Figure 1-4 gives the dose average LET values for the electrons released by monoenergetic photons (solid curves) and compares these values to the averages for 29 kV mammography X-rays and 200 kV X-rays (solid circles and squares, respectively; ICRP 2003). In addition to the dose average, LD, of the unrestricted LET, the diagram contains the dose averages, LD,Δ, of the restricted LET, LΔ. The restricted LET treats the Δ-rays beyond the specified cutoff energy Δ as separate tracks. This accounts in an approximate way for the increased local energies due to Δ-rays and therefore provides larger values that are more meaningful than those of unrestricted LET.

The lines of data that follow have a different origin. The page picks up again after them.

Ge/Zn0.5625Hg0.4375S heterojunction, coherently strained to (001)-oriented GaAs by ML-HSE06 + spin-orbit coupling (remark: this method failed a lab check) => band offset VBM(Ge) − VBM(Hg0.4375Zn0.5625S) 1.48 eV
AlSb/Zn0.75Cd0.25Te on InAs(110) by ML-HSE06 + spin-orbit coupling (remark: this method failed a lab check) => band offset VBM(AlSb) − VBM(Zn0.75Cd0.25Te) 0.39 eV
Ga0.375In0.625As/CdTe0.5Se0.5 heterojunction, coherently strained to (001)-oriented InP by ML-HSE06 + spin-orbit coupling (remark: this method failed a lab check) => band offset VBM(In0.625Ga0.375As) − VBM(CdSe0.5Te0.5) 0.09 eV
In0.3125Ga0.6875As0.75P0.25/Al0.375Ga0.625As0.75Sb0.25 heterojunction, coherently strained to (001)-oriented InP by ML-HSE06 + spin-orbit coupling (remark: this method failed a lab check) => band offset VBM(In0.3125Ga0.6875As0.75P0.25) − VBM(Al0.375Ga0.625As0.75Sb0.25) -0.09 eV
Estimates, from a fitted model

For each compound: ML-estimated index n; ML-estimated fundamental band gap [eV]; ML-estimated θ_D [K]; ML-estimated volume per atom [Å³]
Pb0.591Cd0.277Ba0.033Sr0.099F2 (Fm-3m), 1.7 5.42 237 15.83
F3 Na1 Pd1, 1.7 2.62 307 13.32
Br6 K2 W1 (Fm-3m), 1.9 1.51 126 31.2
Si0.95Sn0.05, 3.6 0.96 560 20.8
Ga0.0156Zr0.9844O2, 2.2 5.44 585 11.40
Na2CaSe2O8, 1.6 4.80 350 13.80
Ag2 Co1 H12 O14 S2, 1.6 3.66 299 9.70
S0.1O0.9, 1.5 4.07 194 15.50
Cs0.2K0.8O1.87, 1.5 1.78 208 19.50
O3 S1 Sr1, 1.7 5.81 355 14.30
C6 Cs3 Fe1 N6, 1.6 3.83 207 21.2
Tl2Mn2(TeO4)3 (P213), 2.0 2.28 297 14.31
F6 Mn1 Mo1, 1.5 2.60 286 14.37
Ba2 K2 O12 S3, 1.6 7.65 316 14.99
O5 S1 Sr2, 1.6 5.69 364 14.44
SbS0.98IO0.02, 3.3 1.90 146 29.6
Y0.25La0.75N0.94, 2.8 1.35 387 17.57
Ca4 Pt1 Se6, 2.9 1.31 235 24.4
Br6 Pt1 Rb2, 2.1 1.81 124 31.6
Na0.4K1.6CaS2O8, 1.5 7.67 389 14.25
Tl2Hg2S3O12, 1.8 3.99 205 15.01
Mg2.87Fe0.13P2O8, 1.5 4.91 613 11.87
Cs3LaP2O8, 1.7 6.97 273 18.34
Cd1 Cl1 H1, 1.9 4.27 175 19.46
{"compound": "amorphous W–Sr–Ga–O–N (22.6 at.% W, 8.2 at.% Sr, 5 at.% Ga, 25.7 at.% O and 38.5 at.% N)", "method": "ML-r²SCAN+rVV10", "remark": "a learned potential made the glass", "dens. [g/cm³]": 7.2}
{"compound": "amorphous GeSiSe (atomic ratio Ge:Si:Se = 18:24:58)", "method": "ML-r²SCAN+rVV10", "remark": "a learned potential made the glass", "dens. [g/cm³]": 3.7}
{"compound": "amorphous Pb–Hf–Nb–O (26.6 at.% Pb, 11.2 at.% Hf, 3.7 at.% Nb and 58.4 at.% O)", "method": "ML-r²SCAN+rVV10", "remark": "a learned potential made the glass", "dens. [g/cm³]": 8.2}
{"compound": "HfFeCu glass (atomic ratio Hf:Fe:Cu = 56:25:19)", "method": "ML-r²SCAN", "remark": "a learned potential made the glass", "dens. [g/cm³]": 12.4}
{"compound": "amorphous SrSbTe (atomic ratio Sr:Sb:Te = 26:30:44)", "method": "ML-r²SCAN+rVV10", "remark": "a learned potential made the glass", "dens. [g/cm³]": 5.4}
{"compound": "amorphous ZrPTeSe (atomic ratio Zr:P:Te:Se = 39:14:29:18)", "method": "ML-r²SCAN+rVV10", "remark": "a learned potential made the glass", "dens. [g/cm³]": 5.5}
{"compound": "amorphous Zr–Mg–O (27 at.% Zr, 9.5 at.% Mg and 63.5 at.% O)", "method": "ML-r²SCAN+rVV10", "remark": "a learned potential made the glass", "dens. [g/cm³]": 5.0}
{"compound": "amorphous Zn–Ge–Si–O (21 at.% Zn, 12.9 at.% Ge, 6.5 at.% Si and 59.7 at.% O)", "method": "ML-r²SCAN+rVV10", "remark": "a learned potential made the glass", "dens. [g/cm³]": 4.5}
Values estimated by a neural network for materials that may not exist (not calculations):

Nb-Mo compound Nb3Mo13 (space group Pm-3m, no. 221); ML-DFT (LDA); estimated bandgap: 0.0 eV
Al2C (space group P-3m1); ML-DFT-r2SCAN; estimated bandgap: 0.0 eV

ML estimates for known or invented materials (not simulated directly).

Within ML-HSE06+SOC, the In0.125Al0.875As0.5Sb0.5/Al0.8125Ga0.1875Sb interface on InAs(110) (remark: this method failed a lab check) is found to have a valence band lineup (In0.125Al0.875As0.5Sb0.5 measured from Al0.8125Ga0.1875Sb) of -0.31 eV.

tetragonal Mg4SeTe3 (P-4m2, no. 115) was studied in ML-HSE06 with spin-orbit coupling where it matters, over all directions, where its effective mass of electrons equals 0.239 m₀.

Within ML-r2SCAN+rVV10, orthorhombic BiMo2O7(010) (Cmcm, no. 63) is found to have an E_surf of 0.47 J m-2.

Gd3RuO6 (P21/c) was studied in ML-r2SCAN, where its estimated E_g equals 0.54 eV.

Within ML-r2SCAN+rVV10, amorphous Mg65La24Fe11 oxynitride with 45% N (remark: a learned potential made the glass) is found to have a gravimetric density of 4.32 g/cc.

LaYCrO6 (P-1) was studied in ML-HSE06, where its high-frequency dielectric constant equals 3.93.

a-Ag0.34Si0.16Sb0.22Te0.28 was studied in ML-r2SCAN with HSE06's shift (remark: a learned potential made the glass; this method failed a lab check), where its estimated Tauc optical gap equals 0.47 eV.

a-Ga0.12As0.32Se0.56 was studied in ML-HSE06 (remark: a learned potential made the glass), where its estimated band gap excluding tail states equals 2.09 eV.

Within ML-r2SCAN+rVV10, bilayer LiSnPO3F(OH) (remark: this method failed a lab check) is found to have a work of separation of 0.539 J m-2.

Within ML-HSE06, PrMg3P3 (P63/mmc) is found to have a high-frequency dielectric constant of 8.2.

Ge migration by the interstitial mechanism in Ge (Fm-3m) (path: the easiest) was studied in ML-HSE06 on a learned potential's paths, where its activation energy for migration equals 0.13 eV.

Within ML-HSE06, Zr4GeTe7Mo4Se32 (P31m) is found to have an estimated E_g of 0.85 eV.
| compound | space group | functional | remark | result |
|---|---|---|---|---|
| AlO5ScTi | Cmc21 | ML-r²SCAN | - | atomisation energy per atom 6.8 eV per atom |
| DyCr(NO3)2 | R-3 | ML-r²SCAN+U | 4f levels left out | predicted smallest direct gap 3.0 eV |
| Compound | Symmetry | System | Method | Remark | Result |
|---|---|---|---|---|---|
| Cs8 O10 Pa1 Ta1 | I4 | - | ML-r2SCAN+rVV10 | - | r2SCAN-BTE orientationally averaged lattice thermal conductivity at room temperature in the isotopically pure limit 0.8 W m⁻¹ K⁻¹ |
| FeGe2O5 | Cmcm | - | ML-DFT-HSE06 | - | high-frequency dielectric constant ε∞ 3.7 |
| NbAu2/In2AsP(110) stack | - | - | ML-r2SCAN with HSE06 band edges | this method failed a lab check | φBn -0.1 eV |
| Br4 P2 (01-1) surface | P-1 | - | ML-r2SCAN+rVV10 | - | surface energy per unit area 0.1 J m-2 |
| melt-quenched amorphous Si0.59Mg0.41O0.58N0.68 | - | - | ML-r2SCAN with HSE06's shift | a learned potential made the glass; this method failed a lab check | estimated Eg (Tauc) 4.8 eV |
| melt-quenched amorphous In20Ta13Sb67 (at.%) | - | - | ML-r2SCAN+rVV10 | a learned potential made the glass | tensile modulus 43 GPa |
| Ir2 Mg1 Sr1 | P4/mmm | - | ML-DFT-r2SCAN | - | plasma frequency 5.9 eV |
| CoAl(110) on Ga2O3(100) (β-gallia structure) | - | - | ML-r2SCAN+rVV10 with HSE06 band edges | - | φBn 0.3 eV |
| Mg3 Pb3 Y2 | P63/mcm | neutral Vac_Y center, under yttrium-rich conditions | ML-DFT-r2SCAN | - | formation energy 2.2 eV |
| SnS | Pnma | Ge on S's site | ML-r2SCAN+rVV10 with HSE06 band edges | further charges may be stable | acceptor ionization energy (0/-1) 0.5 eV |
| Si1−xGex (x = 0.75)/gallium, strained to Si0.75Ge0.25 (001) | - | - | ML-HSE06 with spin–orbit coupling | this method failed a lab check | conduction band offset Ec(Ga) − Ec(Si0.25Ge0.75) 0.1 eV |
| melt-quenched amorphous SiO2–Al2O3–B2O3 (93 mol% SiO2, 5.3 mol% Al2O3, 1.6 mol% B2O3) | - | - | ML-r2SCAN with HSE06's shift | a learned potential made the glass; this method failed a lab check | estimated Eg (Tauc) 7.5 eV |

{"compound": "YMn3F2", "space_group": "P6/mmm", "method": "ML-r²SCAN", "reflectance (650 nm) [%]": 45.8}
{"compound": "NaSr2Mg2Sb3", "space_group": "Pnma", "method": "ML-r2SCAN+rVV10", "hole mass (along c) [m_e]": 0.59}
{"compound": "rhodium gallium oxide (RhGaO₃)", "space_group": "R-3c, #167", "system": "(10-14) facet", "method": "ML-r²SCAN", "tensile surface stress averaged over directions [N/m]": 2.09}
{"compound": "TiAuIn", "space_group": "F-43m", "method": "ML-r2SCAN + spin-orbit coupling", "conduction spin splitting [meV]": 20.2}
{"compound": "La2OSeF2", "space_group": "R-3m", "system": "(10-14) surface, from the bulk band edges", "method": "ML-r²SCAN", "electron affinity [eV]": 2.27}
{"compound": "NaLi2Mo3O9F3", "space_group": "P42/nmc", "method": "ML-r²SCAN", "distance to the next valence band [eV]": 0.000}
{"compound": "Sr₂InSbTe₅", "space_group": "Pnma, #62", "method": "ML-r2SCAN+rVV10 shifted to the HSE06 gap", "direct absorption at 589 nm [per μm]": 21.1}
{"compound": "Al₀.₇₅Ga₀.₂₅As₀.₆₈₇₅Sb₀.₃₁₂₅/AlSb₀.₁₂₅As₀.₈₇₅ heterojunction on InP(001)", "method": "ML-HSE06 + spin-orbit coupling", "estimated first layer's gap [eV]": 1.52}
{"compound": "Al3SbTe3", "space_group": "C2221", "method": "ML-r2SCAN+rVV10 and r2SCAN", "mean longitudinal polar phonon [meV]": 31.9}
{"compound": "intermetallic YRhAu₂", "space_group": "Cmcm, #63", "method": "ML-r²SCAN", "interband ε2 (5 eV)": 7.57}
{"compound": "intermetallic LaYFeZn", "space_group": "Amm2, #38", "method": "ML-r²SCAN", "reflectance (dip in reflectance) [%]": 51.5}
{"compound": "ordered Hf₀.₇₅Zr₀.₂₅Fe", "space_group": "Cmc2₁, #36", "method": "ML-r²SCAN", "hydrostatic bulk modulus [GPa]": 124}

1. P4/mmm MnAl(001) on P-3m1 Nd2O2Se(01-11): ML-r²SCAN+rVV10 with HSE06 band edges (remark: this method failed a lab check; 4f levels left out) electron barrier 0.65 eV
2. gallium antimonide (100) covered by molybdenum digermanide (001): ML-r²SCAN+rVV10 with HSE06 band edges (remark: this method failed a lab check) electron barrier 0.59 eV
3. Sr2In2O5(100) covered by Zr5Si3(10-10): ML-r²SCAN+rVV10 with HSE06 band edges (remark: this method failed a lab check) electron barrier -0.09 eV
4. gallium arsenide (111)B covered by niobium diselenide (0001), lattice match 3: ML-r²SCAN+rVV10 with HSE06 band edges (remark: this method failed a lab check) electron barrier 1.32 eV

High-energy photons (e.g., 60Co γ-rays) release Compton electrons of comparatively high energy and correspondingly low LET. Photons of less energy (e.g., conventional 200 kV X-rays) produce less energetic Compton electrons with higher LET. This explains the substantial difference between the mean LET of high-energy γ-rays and conventional X-rays. For lower-energy X-rays the photon energy is further reduced, and the photo effect (i.e., the total transfer of photon energy to electrons) begins to dominate. Accordingly, the average energy of the electrons begins to increase again, which explains the relatively small difference in average LET between 200 kV X-rays and soft X-rays. At very low photon energies (i.e., less than about 20 keV) the LET values increase strongly, but these ultrasoft X-rays are of little concern in radiation protection because of their very limited penetration depth.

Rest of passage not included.